Today I’d like to point your attention to an article from the Anglican “Church Times” giving some insights of what is happening within the Anglican Communion and how most Anglicans will react.
Last weekend, a South East Asian representative of the Anglican Communion put to the vote the proposal to….. kick their American province out. It does make sense: once acknowledged that their theology has become so fundamentally different in a lot of key areas, it is plainly absurd to continue to pretend the existence of a unity which is not there anymore.

As a Catholic, one understands them all too well. To be united in one religious community means to believe the same things, failing which we have different communities. The Arians, the Nestorians, the Pelagians etc. have been declared not to be part of the Church because…. they didn’t believe what the Church believed.

Anglicanism seems to work differently, at least in its (as the Church Times says) “overwhelming majority”. No theological difference is so big that it would justify a separation. Rather, compromises are sought (and invariably found). For an Anglican, a separation would (and I quote again) “inhibit dialogue” and be therefore “unhelpful”.

As a result, the Anglican Communion will continue to have in its midst people who believe everything and its contrary; in transubstantiation, in consubstantiation, or in none of the two; who are in favour of bishopesses and priestesses, in favour of priestesses but against bishopesses, or against both; who consider themselves Catholics of the One Catholic Church (funny, this), Catholics of a separated church (funny that, too) or (correctly) Protestants; who believe in apostolic succession, or select their bishops through a democratic process; who consider homosexuality a perversion, or fine until one doesn’t commit sodomy, or jolly good and perfectly in order whatever one does; who want their bishops straight, or homosexual provided they are celibate, or homosexuals and living with their lover provided there is no sex (it gets funnier and funnier), or homosexual with a lover and full-blown sodomy and this is absolutely spiffing.

This is modern Anglicanism.
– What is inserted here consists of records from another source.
HSE06 predicts that Ir on the Si site (Ir_Si) in alpha-quartz SiO₂ (space group P3₂21, No. 154) (remark: spin-orbit coupling matters here, and is left out; less sure for a partly filled d or f shell; the host's gap may be too narrow) has a charge-state transition level (0/1+) referenced to the VBM of 2.40 eV, a charge-state transition level (0/1+) under the CBM of 5.43 eV, a charge-state transition level (1−/0) referenced to the VBM of 4.31 eV, a charge-state transition level (1−/0) under the CBM of 3.51 eV, a charge-state transition level (2−/1−) referenced to the VBM of 6.55 eV and a charge-state transition level (2−/1−) under the CBM of 1.27 eV.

Computed values

* monoclinic Sn3Ag6Au2Cu (space group C2/m): PET-OMAD-S (machine-learned potential) volume 18 Å³ per atom
* gamma-copper(I) bromide: r2SCAN meta-GGA volume 23 Å³ per atom [measured: volume 23.09 Å³/atom (diffraction)]
* monoclinic C2HgN2S2 (space group C2/m), at 2 GPa: DFT-LDA volume 16 Å³ per atom [measured: C2HgN2S2 (C2/m) at ambient pressure: volume 20.12 Å³/atom (diffraction)]
* CuAu-type CuInTe2: HSE06 hybrid DFT volume 31 Å³ per atom [measured: CuInTe2 (I-42d): volume 29.33 Å³/atom (diffraction)]
* tetragonal SnCuPdAg (space group I-4m2): HSEsol volume 16 Å³ per atom
* tetragonal beryllium telluride (space group P4_2/mnm): r²SCAN+D3(BJ) volume 23 Å³ per atom
* rhombohedral Cd4ZnS2Se3 (space group R3m): Stillinger-Weber (force field) volume 25 Å³ per atom
* orthorhombic HfNa2K2Te4 (space group C222): HISS volume 43 Å³ per atom
* tetragonal BiLuYO2 (space group I4mm): r2SCAN meta-GGA volume 20 Å³ per atom
* Zr2Mo (space group Fmmm): HSE06 hybrid DFT volume 21 Å³ per atom
* orthorhombic RhCoW2 (space group Pmm2): DFT (PBEsol) volume 14 Å³ per atom
* ReIr5 (space group Cmmm), +1.5% biaxial strain in the (001) plane: r²SCAN+SOC volume 15 Å³ per atom
* orthorhombic Pd5Mg (space group Cmmm), at 1.5 GPa: EAM (force field) volume 15 Å³ per atom
* rhombohedral tungsten diboride (space group R-3m): mBEEF volume 9 Å³ per atom [measured: WB2 (P6/mmm): volume 8.03 Å³/atom (diffraction)]
* 3R-WSe2 (space group R3m), +0.5% biaxial strain in the (0001) plane: rev-vdW-DF2 volume 21 Å³ per atom [measured: unstrained WSe2 (P63/mmc): volume 20.15 Å³/atom (diffraction)]
* rhombohedral AlScY2N4 (space group R3m): PET-OMAD-S (machine-learned potential) volume 12 Å³ per atom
r²SCAN run on zinc blende aluminum nitride finished: mass density = 3.26 g/cm³, energy relative to competing phases = 24 meV/atom, cohesive energy per atom = 5.80 eV/atom; vs measured: AlN (P63mc): density = 3.25 g/cm³ (ceramic); AlN (wurtzite, P63mc): cohesive energy = 5.8 eV per atom
Meep, on r2SCAN run on MoB4 (P63/mmc) finished: ER of the wire-grid polarizer (WGP) at 365 nm = 25.3 dB, TM transmittance of the wire-grid polarizer at 365 nm = 66 %
r²SCAN run on Ta2VMn3 (P-3m1), (01-12) surface, no spin finished: surface energy σ = 3.3 J m⁻²
phonons alone in r2SCAN, at 300 K run on Ti2ReOs (Fm-3m) finished: electron mean free path λ at 300 K (r2SCAN) = 11.1 nm
r2SCAN+rVV10 run on NaPt2S3 (P63mc), (11-25) surface plane (remark: may be polar) finished: surface energy σ = 0.9 J m⁻²
r²SCAN run on WC-type ZrSe (P-6m2) finished: formation enthalpy = -1.6 eV/atom
r²SCAN run on CsZnAlAs2 (I-4m2) finished: bulk modulus K = 34 GPa
r²SCAN run on Li2PtGe (F-43m) finished: net spin moment = 0.0 Bohr magnetons per atom
r²SCAN run on CdAs2 (cadmium diarsenide) (I4122), temperature: 300 finished: lattice contribution to the c-axis thermal conductivity at 300 K from Boltzmann transport theory at the r2SCAN level = 4.97 W m-1 K-1
r²SCAN run on chalcopyrite zinc tin phosphide, (001) surface plane finished: surface energy σ = 0.9 J m⁻²
r²SCAN run on LiVO3 (lithium metavanadate) (C2/c) finished: ε∞ = 3.40, frequency of the lowest Γ-point optical mode = 88 cm⁻¹, ω_max(Γ) with LO–TO splitting = 1021 cm⁻¹, average frequency of the IR-active modes = 387 cm⁻¹
r²SCAN run on Gd3Si2B2 (Immm) (remark: the magnetic order is undecided) finished: max. atomic moment = 7.28 μ_B, saturation magnetic polarisation Js = 2.13 T, magnitude of the spin polarisation P at the Fermi energy = 23 %, magnetic energy difference ΔE = E_other − EFM (lowest-energy other order) = 1 meV per magnetic atom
Ba1 Mn2 O5 Sr1 (P4/mmm) / r²SCAN+U / E(VB) − E(VB−1) in the spin channel of the valence-band maximum: 0.00 eV
Li2V(CO3)2 (P21/c) / r²SCAN+U / E(VB) − E(VB−1) in the spin channel of the valence-band maximum: 0.14 eV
orthorhombic Ta2W3C5 in Amm2 | r2SCAN | density of states N(E) averaged over approximately EF ± 0.4 eV: 0.482 states/eV per atom
Pt2Pd2Sn, (100)-cut slab, ~9 Å slab cut parallel to {100} of the tetragonal parent structure, with Ni occupying the outermost Pd sites | HSE06 | net magnetic moment μ: 0.14 μB/atom
rhombohedral SrGe2As2 in R-3m, 2D sheet, 3-layer stack | HSEsol | IP: 4.04 eV
Cs3CdH5 in I4/mcm, Ba substituting for Cs (8-fold site), 1 in 24 | r2SCAN | unit cell dimension a: 8.373 Å | lattice constant c: 12.61 Å | mean distance between the dopant and its 8 nearest neighbours: 2.839 Å | relative change in volume per atom: -0.816 %
tetragonal Na2CdTiO4 in I-4 | r2SCAN | mean atomic volume: 15.0 Å3/atom
rhombohedral V3PO7 in R3m | PBEsol | mean atomic volume: 11.5 Å3/atom
cubic Fe7InN2 in Fm-3m | PBEsol+DMFT | largest local d moment surviving at long times in the paramagnet: 2.802 μB | maximum instantaneous local moment of a d shell: 2.942 μB
orthorhombic ordered CaPdAl2Si0.5Ge0.5 in Amm2 | r2SCAN | mean atomic volume: 18.7 Å3/atom
tetragonal perovskite KNbO3 | revM06 | calculated largest eigenvalue gap in the neighborhood of the Fermi level: 5.011 eV | calculated E_LUMO − E_HOMO: 5.011 eV
tetragonal TaMoN in P4/nmm, Re atom occupying a Ta lattice site (ReTa), 1 in every 8 substituted | r2SCAN | ΔE_sub: 3.43 eV
BaAgSF in P4/nmm, (100) surface, 16.8 Å film | PBEsol | IP: 4.01 eV
monoclinic ScAu5 in C2/m | PBEsol (remark: without LO-TO splitting) | highest-frequency Γ mode without LO–TO splitting: 212 cm^-1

{"formula": "Sr2Ag2SeTeF2", "sg": "Cm", "xc": "r2SCANh", "remark": "doubtful: it includes the strain energy of another functional's geometry", "relative energy E_rel (reference: P4mm ordering) [meV per atom]": 3.050}
{"formula": "ZrNbCu2Sn4", "sg": "Cmm2", "case": "Cmm2 ordered phase", "xc": "hybrid DFT (HSE06)", "remark": "doubtful: it includes the strain energy of another functional's geometry", "relative energy E_rel (reference: P4mm ordering) [meV per atom]": 0.692}
{"formula": "TaNbWMo", "sg": "Cmmm", "xc": "DFT (LDA)", "remark": "doubtful: it includes the strain energy of another functional's geometry", "relative energy E_rel (reference: P4mm ordering) [meV per atom]": 1.101}
{"formula": "Sr2Mg2SiGe", "sg": "P21/m", "xc": "hybrid DFT (HSE06)", "remark": "doubtful: it includes the strain energy of another functional's geometry", "relative energy E_rel (reference: P4mm ordering) [meV per atom]": -0.068}
{"formula": "Ca2AlGaN2", "sg": "I-4m2", "xc": "DFT-PBEsol", "relative energy E_rel (reference: P4mm ordering) [meV per atom]": 5.052}
{"formula": "Re2AlGaSi2", "sg": "I-4m2", "xc": "DFT (r2SCAN)", "relative energy E_rel (reference: P4mm ordering) [meV per atom]": 4.442}
{"formula": "LuScNb2Si2", "sg": "Pmma", "xc": "HSE03", "remark": "doubtful: it includes the strain energy of another functional's geometry", "relative energy E_rel (reference: P4mm ordering) [meV per atom]": 1.444}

Its only commandment is “Thou Shalt Not Split”. No difference is so big that it should “inhibit dialogue”, even when the differences are clearly insurmountable. Some of them will one day, unavoidably, recognise that this has become a parody of a Communion (and Anglicanism in vast parts a parody of Christianity) and will leave; but they’ll be a minority, no doubt considered “intolerant” and “judgmental” from the rest.

Imagine now Christianity of the first centuries. Imagine the Church saying to the Arians that there are differences, but they will be dealt with in a spirit of dialogue; telling the Nestorians that to declare them heretics would be “unhelpful”; telling the Pelagians that they will not be excluded from communion because the work of the Church “would be diminished if it lacked a range of opinions”.
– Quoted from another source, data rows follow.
{"formula": "HF/H₃O⁺-mediated cleavage of the Ge–N bond in aqueous solution (oxidised germanium nitride surface modelled as a Ge(OH)₃-NHGe(OH)₃ cluster)", "case": "with 3 extra water molecules treated explicitly, 1 mol L⁻¹ preassembled etchant, via an associative pathway", "xc": "r2SCAN-D4/SMD//B3LYP-D4", "remark": "this method missed its lab check", "complexation free energy at 25 °C (reactant complex minus separated reactants) [kJ/mol]": -0.9, "Gibbs free energy change at 25 °C from the separated reactants to transition state 1 (Ge-F bond-forming step) [kJ/mol]": 4.0, "G_rel of the intermediate (adduct, 25 °C, separated reactants as reference) [kJ/mol]": -39.2, "ΔG‡(TS2) with respect to the separated reactants for Ge–N bond scission at 25 °C [kJ/mol]": -6.1, "product-complex free energy at 25 °C, referenced to the free reactants [kJ/mol]": -51.9}
{"formula": "reaction of aqueous H₃PO₄ with Ga(OH)₂(H₂O)-OIn(OH)₂(H₂O) (a model cluster for oxides of In, Ga, Zn or Sn, including IGZO and ITO) that breaks the Ga-O bond", "case": "explicit solvation by 3 further H2O, 1 mol dm⁻³ etchant, mechanism in which the metal first coordinates the new ligand", "xc": "PBE0-D3(BJ)/SMD//B3LYP-D4", "remark": "this method missed its lab check; includes the metal's uptake of water; the metal may hold too few waters; forms with a further bridge, which can be much lower, were left out", "complexation free energy at 25 °C (reactant complex minus separated reactants) [kJ/mol]": -64.0, "Gibbs free energy of the first transition state (Ga-O bond formation and H transfer) relative to the separated reactants at 25 °C [kJ/mol]": -46.6, "ΔG(separated reactants → intermediate) at 25 °C, with the bond still intact and a new ligand other than water on the metal [kJ/mol]": -83.5, "ΔG‡(TS2) with respect to the separated reactants for Ga–O bond scission at 25 °C [kJ/mol]": -32.4, "product-complex free energy at 25 °C, referenced to the free reactants [kJ/mol]": -69.4}
{"formula": "the aqueous cleavage of the Si-O bond of Si(OSiH3)2(OH)-OSiH3 (a cluster model of SiO2) by H3PO4", "case": "3 further explicit waters, etchant at 1 mol/L, associative path", "xc": "LC-ωPBE-D3(BJ)/SMD//B3LYP-D4", "remark": "this method missed its lab check", "complexation free energy at 25 °C (reactant complex minus separated reactants) [kJ/mol]": 24.0, "G_rel of the intermediate (adduct, 25 °C, separated reactants as reference) [kJ/mol]": 70.8, "ΔG‡(TS2) with respect to the separated reactants for Si–O bond scission at 25 °C [kJ/mol]": 75.0, "product-complex free energy at 25 °C, referenced to the free reactants [kJ/mol]": 31.7}
{"formula": "F⁻ attack in aqueous solution that breaks the Si–Si bond of Si(OH)F-Si on a (100)-type edge of a ten-atom silicon cage passivated with hydrogen", "case": "associative attack at 1 molar etchant, with 3 more water molecules included explicitly", "xc": "r2SCAN-D4/SMD//B3LYP-D4", "remark": "this method missed its lab check", "complexation free energy at 25 °C (reactant complex minus separated reactants) [kJ/mol]": 8.8, "Gibbs free energy of the first intermediate (adduct) relative to the separated reactants at 25 °C [kJ/mol]": 3.6, "ΔG(separated reactants → Int2) at 25 °C, with the bond cleaved and a new substituent on the central atom [kJ/mol]": 13.1, "ΔG‡ for H transfer via TS3 measured from the separated reactants at 25 °C [kJ/mol]": 7.5, "product-complex free energy at 25 °C, referenced to the free reactants [kJ/mol]": -89.7}
{"formula": "oxidation of the Ge–Si bond in GeH₂(SiH₃)-SiH₃ (a cluster model of SiGe) by aqueous H₂O₂ in the presence of H₃O⁺", "case": "1 mol dm⁻³ preassociated etchant, 3 further water molecules treated explicitly, oxidation in one elementary step", "xc": "r2SCAN-D4/SMD//B3LYP-D4", "remark": "this method missed its lab check", "complexation free energy at 25 °C (reactant complex minus separated reactants) [kJ/mol]": 27.1, "Gibbs energy of the transition state relative to the separated reactants (Ge-O forms, Si-O forms, Ge-Si breaks, O-O breaks and 2 H transfers, 25 °C) [kJ/mol]": 84.1, "product-complex free energy at 25 °C, referenced to the free reactants [kJ/mol]": -400.0}
{"formula": "Si-O bond breaking by F⁻(aq) in SiO₂ modeled as a Si(OH)F₂-OSi(OH)₃ cluster", "case": "associative attack at 1 molar etchant, with 3 more water molecules included explicitly", "xc": "r2SCAN-D4/SMD//B3LYP-D4", "remark": "this method missed its lab check", "complexation free energy at 25 °C (reactant complex minus separated reactants) [kJ/mol]": -23.5, "Gibbs free energy change at 25 °C from the separated reactants to transition state 1 (Si-F bond-forming step) [kJ/mol]": -1.9, "Gibbs free energy of the first intermediate (adduct) relative to the separated reactants at 25 °C [kJ/mol]": -33.0, "ΔG_TS2 relative to the free reactants (Si-O bond forming, T = 25 °C) [kJ/mol]": 6.1, "Gibbs energy ΔG of the 2nd intermediate (addition complex) relative to the infinitely separated reactants at 25 °C [kJ/mol]": -0.4, "free-energy change from the separated reactants to the third transition state at 25 °C (breaking of the Si-O bond and transfer of 3 H) [kJ/mol]": 26.8}
{"formula": "the aqueous cleavage of the Al-O bond of Al(OH)2(H2O)-OSi(OH)3 (a cluster model of a silicate of Al) by F⁻", "case": "3 further explicit waters, etchant at 1 mol/L, a path on which the metal first binds the new group", "xc": "ωB97M-V/SMD//B3LYP-D4", "remark": "this method missed its lab check; includes the metal's uptake of water; the metal may hold too few waters; forms with a further bridge, which can be much lower, were left out", "complexation free energy at 25 °C (reactant complex minus separated reactants) [kJ/mol]": -14.0, "Gibbs free energy change at 25 °C from the separated reactants to transition state 1 (Al-F bond-forming step) [kJ/mol]": 17.3, "Gibbs free energy of the first intermediate (bond intact, new non-water ligand on the metal) relative to the separated reactants at 25 °C [kJ/mol]": -52.3, "TS2 free energy vs. free reactants (2 H transfers, 25 °C) [kJ/mol]": 15.3, "relative free energy of the bond-intact second intermediate bearing a new non-aqua ligand on the metal (25 °C, sum of isolated reactants set to zero) [kJ/mol]": -7.9, "product-complex free energy at 25 °C, referenced to the free reactants [kJ/mol]": -31.1}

“Ahh – I hear you saying – but the Church would never do that because the Church is guided by the Holy Spirit and these ecclesial communities aren’t; which is why they change theology, split continuously or remain together with different creeds and end up believing in inclusiveness and niceness as only guiding values”. And you are right, very right.
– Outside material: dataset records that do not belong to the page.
DFT results

| Formula | Symmetry | System | measured | Method | Volume [Å³/atom] |
|---|---|---|---|---|---|
| Mn₂P | P6̄2m, No. 189 | without spin polarization | Mn2P (P-62m): volume 12.26 Å³/atom (diffraction) | revTPSS | 11 |
| CsCl-type AlRu | - | ε_biax = +3% in the (001) plane | unstrained AlRu (Pm-3m): volume 13.39 Å³/atom (diffraction) | CHGNet 0.3.0 (machine-learned potential) | 14 |
| zinc-blende BeSe | F-43m | - | - | PET-MAD-S 1.6+D3(BJ) (machine-learned potential) | 17 |
| BiGa₄Sb₃ | Cc, No. 9 | - | - | PET-OMat-S+D3(BJ) (machine-learned potential) | 30 |
| IMgS₂Sc | I4̄m2, No. 119 | - | - | DFT (PBEsol) | 26 |
| Nb₃Se₈Ta | P2/m, No. 10 | under uniaxial strain of +1.5% in the [100] direction | - | DFT (r2SCAN) | 23 |
| Co₉Ni₂Pt | P4/mmm, No. 123 | ε_biax = +1.5% in the (001) plane | - | EAM (force field) | 11 |
| Hg₄SSe₂Te | P4̄2m, No. 111 | - | - | Stillinger-Weber (force field) | 29 |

[HSE06 on r2SCAN geometries] amorphous InGaZnO4, O atom (bonded to 1 In and 2 Ga; 3.06 Å from the defect) at an O vacancy (charge 0; the missing O was bonded to 3 In and 1 Ga; nearest metals In at 1.8 Å, In at 2.0 Å, In at 2.2 Å, Ga at 2.4 Å and Ga at 3.3 Å) (remark: such values missed their lab check; a learned potential made the glass): C_Q(¹⁷O) = 5.44 MHz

It remains a mystery to me how Anglicans can see the scale of the mess and still believe that the Holy Ghost is in any way, shape or form behind the Anglican Communion; how they can see the transformation of their communion into something completely different, nay, into many things completely different from each other and still pretend that it is the same thing as, say, only 100 years ago; how they can see the Holy Spirit inspiring one generation to believe the exact contrary of what former generations have been inspired to believe.

When we Catholics complain (as we should) that the one or other priest is heterodox, the one or other bishop socialist or the one or other cardinal outright devilish we should still reflect that no Pope or Council has ever said that divorce, abortion, sodomy, priestesses, bishopesses, consubstantiation & Co., & Co. are, henceforward, to be considered just fine. We should consider this and say: Thank God I’m Catholic.